Your goal =>
Using the forum post below about checking a string for attribute values, please decide whether each statement agrees with it: (a) the string contains a couple of attribute values; (b) the matches function returns true in some cases; (c) the attempt shown in the post worked for its writer. For each, answer yes or no and quote the deciding words of the forum post exactly.

──────── Text under study ────────

I have one string which contains a couple of attribute values. While verifying whether the string contains specific attribute values or not by using some simple regex, the matches function is always returning false value.
Now I need the behavior like,
If String contains \"import\" : Then I need isExportSet to be
set as true.
If String contains \"path\" : true Then I need
isPathSet to be set to true.
I tried as shown below, but it did not work for me:
public class DriverClass {
public static void main(String[] args) {
String str = "\"import\" : \"static\",\"path\" : true";
boolean isExportSet = str.matches("\\*+export\\*+");
boolean isPathSet = str.matches("\\*+multipath\\s+:\\s+true");
System.out.println("Export " + isExportSet);
System.out.println("Path " + isPathSet);
}
}
Please let me know if the following code fulfill the problem deifinition.

──────── Raw data ────────

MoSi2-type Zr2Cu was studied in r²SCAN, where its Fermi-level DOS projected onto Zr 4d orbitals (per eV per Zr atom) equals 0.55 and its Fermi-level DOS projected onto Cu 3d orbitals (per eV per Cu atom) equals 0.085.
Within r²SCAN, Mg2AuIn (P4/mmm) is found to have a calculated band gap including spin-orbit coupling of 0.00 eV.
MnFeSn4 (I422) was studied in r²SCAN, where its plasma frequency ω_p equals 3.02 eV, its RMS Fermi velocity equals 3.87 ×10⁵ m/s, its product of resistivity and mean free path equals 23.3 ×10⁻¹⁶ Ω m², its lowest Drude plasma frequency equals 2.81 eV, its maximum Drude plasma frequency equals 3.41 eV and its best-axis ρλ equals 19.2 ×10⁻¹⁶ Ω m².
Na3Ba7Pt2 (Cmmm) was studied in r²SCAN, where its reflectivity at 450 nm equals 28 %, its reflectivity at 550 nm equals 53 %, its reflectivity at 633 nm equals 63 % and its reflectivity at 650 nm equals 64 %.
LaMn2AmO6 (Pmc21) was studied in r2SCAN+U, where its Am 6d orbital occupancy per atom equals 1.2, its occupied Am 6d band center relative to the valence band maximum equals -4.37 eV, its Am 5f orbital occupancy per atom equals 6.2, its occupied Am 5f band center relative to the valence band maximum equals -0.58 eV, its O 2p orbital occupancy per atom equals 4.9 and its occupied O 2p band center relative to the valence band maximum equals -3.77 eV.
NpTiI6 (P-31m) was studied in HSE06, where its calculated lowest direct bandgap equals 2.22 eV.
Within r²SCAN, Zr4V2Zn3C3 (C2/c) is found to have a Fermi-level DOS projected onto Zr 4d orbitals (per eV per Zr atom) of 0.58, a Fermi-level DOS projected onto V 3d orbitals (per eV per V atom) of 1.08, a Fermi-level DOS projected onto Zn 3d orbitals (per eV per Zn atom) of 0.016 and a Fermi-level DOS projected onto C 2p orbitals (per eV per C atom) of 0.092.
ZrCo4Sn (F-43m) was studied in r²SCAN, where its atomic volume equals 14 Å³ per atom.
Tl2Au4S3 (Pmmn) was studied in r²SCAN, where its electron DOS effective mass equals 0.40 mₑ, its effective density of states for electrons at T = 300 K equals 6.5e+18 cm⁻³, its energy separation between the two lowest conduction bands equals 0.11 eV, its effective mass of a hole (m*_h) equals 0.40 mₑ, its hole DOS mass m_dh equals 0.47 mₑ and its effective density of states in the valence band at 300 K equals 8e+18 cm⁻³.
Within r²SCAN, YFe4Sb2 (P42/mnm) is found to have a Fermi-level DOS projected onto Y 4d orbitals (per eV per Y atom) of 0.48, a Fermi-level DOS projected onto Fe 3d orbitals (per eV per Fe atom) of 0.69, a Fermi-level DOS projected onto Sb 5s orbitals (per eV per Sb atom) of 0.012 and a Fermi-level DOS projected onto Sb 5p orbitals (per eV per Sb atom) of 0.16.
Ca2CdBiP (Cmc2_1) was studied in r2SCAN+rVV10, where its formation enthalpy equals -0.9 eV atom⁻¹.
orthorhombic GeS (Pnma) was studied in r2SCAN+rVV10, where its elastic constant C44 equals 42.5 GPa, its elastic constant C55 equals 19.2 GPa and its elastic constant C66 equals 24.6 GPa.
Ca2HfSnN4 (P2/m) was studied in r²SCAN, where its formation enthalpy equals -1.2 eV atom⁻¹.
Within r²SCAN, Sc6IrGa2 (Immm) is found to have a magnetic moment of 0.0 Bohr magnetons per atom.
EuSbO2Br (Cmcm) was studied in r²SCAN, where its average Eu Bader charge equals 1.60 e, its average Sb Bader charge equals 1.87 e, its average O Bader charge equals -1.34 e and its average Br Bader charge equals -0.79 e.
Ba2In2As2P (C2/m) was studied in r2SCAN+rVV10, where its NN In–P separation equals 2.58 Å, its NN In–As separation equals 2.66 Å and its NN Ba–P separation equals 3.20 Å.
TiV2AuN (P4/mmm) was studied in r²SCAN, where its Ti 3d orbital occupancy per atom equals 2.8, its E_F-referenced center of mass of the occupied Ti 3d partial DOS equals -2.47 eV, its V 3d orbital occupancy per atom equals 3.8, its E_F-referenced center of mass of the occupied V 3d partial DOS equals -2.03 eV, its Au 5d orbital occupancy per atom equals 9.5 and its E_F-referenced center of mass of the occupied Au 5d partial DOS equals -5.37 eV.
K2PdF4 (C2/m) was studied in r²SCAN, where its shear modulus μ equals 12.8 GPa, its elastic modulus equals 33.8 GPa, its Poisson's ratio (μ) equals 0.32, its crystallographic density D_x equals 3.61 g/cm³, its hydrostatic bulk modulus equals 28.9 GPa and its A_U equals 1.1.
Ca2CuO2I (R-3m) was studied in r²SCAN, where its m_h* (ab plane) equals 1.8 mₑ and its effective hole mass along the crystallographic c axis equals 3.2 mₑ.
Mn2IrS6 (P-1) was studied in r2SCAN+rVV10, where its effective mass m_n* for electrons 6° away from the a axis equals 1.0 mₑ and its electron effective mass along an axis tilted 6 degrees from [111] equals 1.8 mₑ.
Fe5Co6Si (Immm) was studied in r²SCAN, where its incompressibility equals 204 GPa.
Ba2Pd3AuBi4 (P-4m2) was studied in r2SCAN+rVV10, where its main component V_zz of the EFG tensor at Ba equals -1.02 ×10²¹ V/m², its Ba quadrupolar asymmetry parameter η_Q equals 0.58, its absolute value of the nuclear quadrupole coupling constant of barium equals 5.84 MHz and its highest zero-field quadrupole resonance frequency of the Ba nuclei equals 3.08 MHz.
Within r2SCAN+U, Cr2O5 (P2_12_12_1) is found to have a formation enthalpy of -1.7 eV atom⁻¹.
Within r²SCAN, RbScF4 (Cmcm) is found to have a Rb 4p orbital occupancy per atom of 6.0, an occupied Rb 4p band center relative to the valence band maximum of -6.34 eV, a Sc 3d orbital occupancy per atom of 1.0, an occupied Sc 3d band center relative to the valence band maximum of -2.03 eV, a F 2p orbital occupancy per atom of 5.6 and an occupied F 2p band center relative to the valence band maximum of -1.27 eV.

────────
──────── Raw data ────────

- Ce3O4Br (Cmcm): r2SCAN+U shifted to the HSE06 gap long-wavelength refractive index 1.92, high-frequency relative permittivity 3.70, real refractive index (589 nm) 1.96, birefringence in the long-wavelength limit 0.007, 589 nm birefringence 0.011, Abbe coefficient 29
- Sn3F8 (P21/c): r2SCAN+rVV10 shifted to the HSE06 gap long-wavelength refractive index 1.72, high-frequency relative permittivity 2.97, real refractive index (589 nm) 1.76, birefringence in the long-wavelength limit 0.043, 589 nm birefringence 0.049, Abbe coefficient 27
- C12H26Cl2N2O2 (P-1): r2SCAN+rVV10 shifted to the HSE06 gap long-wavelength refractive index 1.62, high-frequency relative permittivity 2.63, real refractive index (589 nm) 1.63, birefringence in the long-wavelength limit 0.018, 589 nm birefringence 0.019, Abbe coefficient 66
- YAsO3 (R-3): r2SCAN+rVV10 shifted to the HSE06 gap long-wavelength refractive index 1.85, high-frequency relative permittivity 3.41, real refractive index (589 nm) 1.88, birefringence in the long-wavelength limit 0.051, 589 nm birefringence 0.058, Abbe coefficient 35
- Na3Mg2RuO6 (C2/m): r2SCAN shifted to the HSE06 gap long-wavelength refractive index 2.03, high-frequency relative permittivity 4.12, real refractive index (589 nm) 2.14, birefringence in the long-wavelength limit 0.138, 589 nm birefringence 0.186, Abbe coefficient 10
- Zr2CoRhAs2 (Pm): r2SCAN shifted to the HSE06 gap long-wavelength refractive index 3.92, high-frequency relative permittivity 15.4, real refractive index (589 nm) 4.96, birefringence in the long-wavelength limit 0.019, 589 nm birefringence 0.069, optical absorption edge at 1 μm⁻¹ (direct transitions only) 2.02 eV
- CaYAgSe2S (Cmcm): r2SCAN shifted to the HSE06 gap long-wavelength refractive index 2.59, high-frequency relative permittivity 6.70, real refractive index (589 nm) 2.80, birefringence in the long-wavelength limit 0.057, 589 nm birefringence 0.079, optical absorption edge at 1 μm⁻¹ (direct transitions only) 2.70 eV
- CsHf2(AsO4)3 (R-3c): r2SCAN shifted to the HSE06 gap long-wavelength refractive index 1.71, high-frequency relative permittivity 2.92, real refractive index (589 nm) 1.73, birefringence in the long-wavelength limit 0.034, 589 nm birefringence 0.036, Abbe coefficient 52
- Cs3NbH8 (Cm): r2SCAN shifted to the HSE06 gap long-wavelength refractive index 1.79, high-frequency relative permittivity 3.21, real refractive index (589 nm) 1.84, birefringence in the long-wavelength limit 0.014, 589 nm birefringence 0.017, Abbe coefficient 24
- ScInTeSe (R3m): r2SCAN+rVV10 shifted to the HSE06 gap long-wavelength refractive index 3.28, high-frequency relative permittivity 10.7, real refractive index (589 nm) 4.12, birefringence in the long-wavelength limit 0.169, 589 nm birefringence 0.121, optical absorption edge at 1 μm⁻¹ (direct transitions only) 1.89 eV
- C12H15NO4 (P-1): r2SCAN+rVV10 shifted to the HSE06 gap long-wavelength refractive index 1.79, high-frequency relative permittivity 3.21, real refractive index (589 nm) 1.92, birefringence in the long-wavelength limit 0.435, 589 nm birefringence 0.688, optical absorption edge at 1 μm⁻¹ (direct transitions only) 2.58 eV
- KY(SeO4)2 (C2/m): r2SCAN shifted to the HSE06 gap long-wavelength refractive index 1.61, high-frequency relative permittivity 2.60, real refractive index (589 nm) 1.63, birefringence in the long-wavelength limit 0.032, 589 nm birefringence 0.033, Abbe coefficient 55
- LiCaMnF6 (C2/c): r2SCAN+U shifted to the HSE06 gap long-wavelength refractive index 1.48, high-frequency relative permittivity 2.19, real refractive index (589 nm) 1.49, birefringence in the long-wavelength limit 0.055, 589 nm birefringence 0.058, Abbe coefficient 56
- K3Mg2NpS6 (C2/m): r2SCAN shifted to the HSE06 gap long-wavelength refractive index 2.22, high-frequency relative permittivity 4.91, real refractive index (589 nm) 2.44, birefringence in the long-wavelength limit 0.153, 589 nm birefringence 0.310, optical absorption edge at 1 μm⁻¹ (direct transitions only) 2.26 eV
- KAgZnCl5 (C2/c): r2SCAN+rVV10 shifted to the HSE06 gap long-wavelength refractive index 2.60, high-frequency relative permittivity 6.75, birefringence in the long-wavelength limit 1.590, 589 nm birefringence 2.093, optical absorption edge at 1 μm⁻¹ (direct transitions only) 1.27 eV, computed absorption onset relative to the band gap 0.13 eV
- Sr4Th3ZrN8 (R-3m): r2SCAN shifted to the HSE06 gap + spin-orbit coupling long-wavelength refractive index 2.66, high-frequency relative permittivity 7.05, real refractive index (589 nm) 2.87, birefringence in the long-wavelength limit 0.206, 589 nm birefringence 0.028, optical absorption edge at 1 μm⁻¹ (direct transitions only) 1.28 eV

────────

Exercise solution =>
(a) Yes: "I have one string which contains a couple of attribute values"
(b) No: "the matches function is always returning false value"
(c) No: "I tried as shown below, but it did not work for me"